The impending departure of Cablevision COO Tom Rutledge has analysts emphasizing how crucial he is to the company and speculating on the very future of it.
Bernstein’s Craig Moffett wrote that no company in the telecom/cable/satellite sphere he follows was as reliant on an executive as Cablevision. He called it “key man risk” and further wrote that Rutledge was “the hands-down best executive in the industry.”
Cablevision shares were trading down about 9% midday on Friday at about $12.70.

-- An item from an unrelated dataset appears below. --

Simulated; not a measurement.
{"formula": "KNbO(P2O7)", "space_group": "P2_1/c", "property": "electric field gradients and quadrupole couplings", "method": {"name": "r²SCAN", "program": "dft", "known_error": "In our tests on 74 crystals, 83 quadrupole couplings of various elements lay typically 10% from the measured ones, and within 25% four times in five, though small ones can be far off."}, "notes": ["The gradients are for atoms at rest. Vzz is the tensor's principal value of largest size. A coupling is the size of eQVzz/h, for the isotope's tabulated quadrupole moment Q (Stone, IAEA, INDC(NDS)-0833, 2021). A site's number counts its element's sites in the structure's order.", "The remaining notes are on the crystal's structure and ground state.", "A real form can lie above another if it is made at high pressure or temperature. DFT can also misrank two forms, as r²SCAN puts rutile above anatase, and hcp Co above bcc.", "In a wide-gap oxide of Ti, V, Nb, Ta, Mo or W, the gap in r²SCAN is typically 0 to 15% below the measured edge of absorption, by our tests."], "caution": "Some of these results are doubtful; see the notes after them.", "values": {"sites": {"K": {"Vzz_1e21_V_per_m2": 1.93, "asymmetry": 0.7, "isotope": "39K", "quadrupole_coupling_size_MHz": 2.81, "highest_NQR_line_MHz": 1.52}, "Nb": {"Vzz_1e21_V_per_m2": -6.65, "asymmetry": 0.16, "Vzz_axis": "towards a neighbouring O", "isotope": "93Nb", "quadrupole_coupling_size_MHz": 51.5, "highest_NQR_line_MHz": 8.56}, "P1": {"Vzz_1e21_V_per_m2": -5.72, "asymmetry": 0.9}, "P2": {"Vzz_1e21_V_per_m2": 4.56, "asymmetry": 0.85}, "O1": {"Vzz_1e21_V_per_m2": 13.1, "asymmetry": 0.44, "isotope": "17O", "quadrupole_coupling_size_MHz": 8.13, "highest_NQR_line_MHz": 2.35}, "O2": {"Vzz_1e21_V_per_m2": 9.63, "asymmetry": 0.12, "isotope": "17O", "quadrupole_coupling_size_MHz": 5.96, "highest_NQR_line_MHz": 1.78}, "O3": {"Vzz_1e21_V_per_m2": 7.42, "asymmetry": 0.05, "isotope": "17O", "quadrupole_coupling_size_MHz": 4.6, "highest_NQR_line_MHz": 1.38}, "O4": {"Vzz_1e21_V_per_m2": 9.82, "asymmetry": 0.26, "isotope": "17O", "quadrupole_coupling_size_MHz": 6.08, "highest_NQR_line_MHz": 1.8}, "O5": {"Vzz_1e21_V_per_m2": 9.78, "asymmetry": 0.14, "isotope": "17O", "quadrupole_coupling_size_MHz": 6.05, "highest_NQR_line_MHz": 1.81}, "O6": {"Vzz_1e21_V_per_m2": 9.17, "asymmetry": 0.06, "isotope": "17O", "quadrupole_coupling_size_MHz": 5.68, "highest_NQR_line_MHz": 1.7}, "O7": {"Vzz_1e21_V_per_m2": 9.82, "asymmetry": 0.26, "isotope": "17O", "quadrupole_coupling_size_MHz": 6.08, "highest_NQR_line_MHz": 1.8}, "O8": {"Vzz_1e21_V_per_m2": -4.93, "asymmetry": 0.12, "isotope": "17O", "quadrupole_coupling_size_MHz": 3.05, "highest_NQR_line_MHz": 0.913}}}, "structure": {"cell": {"a": 5.174, "b": 11.831, "c": 12.78, "beta": 113.04}, "sites": [["K", "4e", 0.1742, 0.1351, 0.4447], ["Nb", "4e", 0.4124, 0.1229, 0.1701], ["P", "4e", 0.1086, 0.6898, 0.8506], ["P", "4e", 0.1131, 0.0626, 0.8637], ["O", "4e", 0.0611, 0.1724, 0.7848], ["O", "4e", 0.0636, 0.2186, 0.1203], ["O", "4e", 0.1344, 0.5835, 0.9145], ["O", "4e", 0.177, 0.517, 0.6543], ["O", "4e", 0.2622, 0.5239, 0.3179], ["O", "4e", 0.2805, 0.1046, 0.9806], ["O", "4e", 0.3903, 0.7411, 0.8622], ["O", "4e", 0.4833, 0.6443, 0.186]], "relaxed_in": "r²SCAN", "starting_structure": "a measured one from the Crystallography Open Database"}, "ground_state": {"method": "r²SCAN", "program": "dft", "energy_above_hull_meV_per_atom": 8, "magnetic_order": "none"}, "notes_on_the_results": {"notes": ["By Löwdin's projections, Nb's d orbitals hold 2.99 electrons, and dxy + dx²−y² − (dxz + dyz)/2 − dz² is −0.33, with z along the axis of Vzz. These counts move charge from anions to cations, so they compare only between sites with like neighbours, and to about 0.03 electron. A positive imbalance makes Vzz more positive, but uneven p orbitals, which aren't counted, often outweigh it.", "Where the asymmetry is near 1, Vzz's sign and axis say little.", "The remaining notes are on the crystal's structure and ground state.", "The crystal lies 8 meV per atom above another structure of this formula, one from OQMD in space group C2/m."]}, "run_times": {"this_property": ["r²SCAN single point with electric field gradients (48 atoms, 72 k-points): 24 s on 16 vCPUs (AMD EPYC).", "r²SCAN single point (48 atoms, 72 k-points): 48 s on 16 vCPUs (AMD EPYC).", "Together these used 19 vCPU-minutes."]}}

Wells Fargo’s Marci Ryvicker wrote that Rutledge;s departure puts Cablevision’s “future into question.” Moffett weighed in on the potential for Cablevision to be acquired, saying Rutledge was an “impediment” to an acquisition by Time Warner Cable because he did not get along with TWC CEO Glenn Britt.
Also, Cablevision would be expensive, and TWC’s strategy does not fit with the possible cost, Moffett wrote. While Comcast could be a potential acquirer, it is mired in trying to integrate NBCUniversal.
Moffett and Ryvicker both suggested that a reason for Rutledge’s resignation -- although none was given -- was frustration in dealing with the Dolan family, the controlling shareholders. Moffett noted that John Bickham, the president of the cable operations, also left the company recently and may have had issues with the Dolans.
Ryvicker thought he might have another CEO job lined up, perhaps at cable company Charter. However, she wrote that his contract, which was scheduled to expire at the end of 2014, has a one-year non-compete clause. (Moffett suggested that Bickham and Rutledge may be going somewhere together.)
Rutledge, who has been COO since 2004, ushered in a streamlining of the company, the acquisition of the Bresnan systems and technological innovations.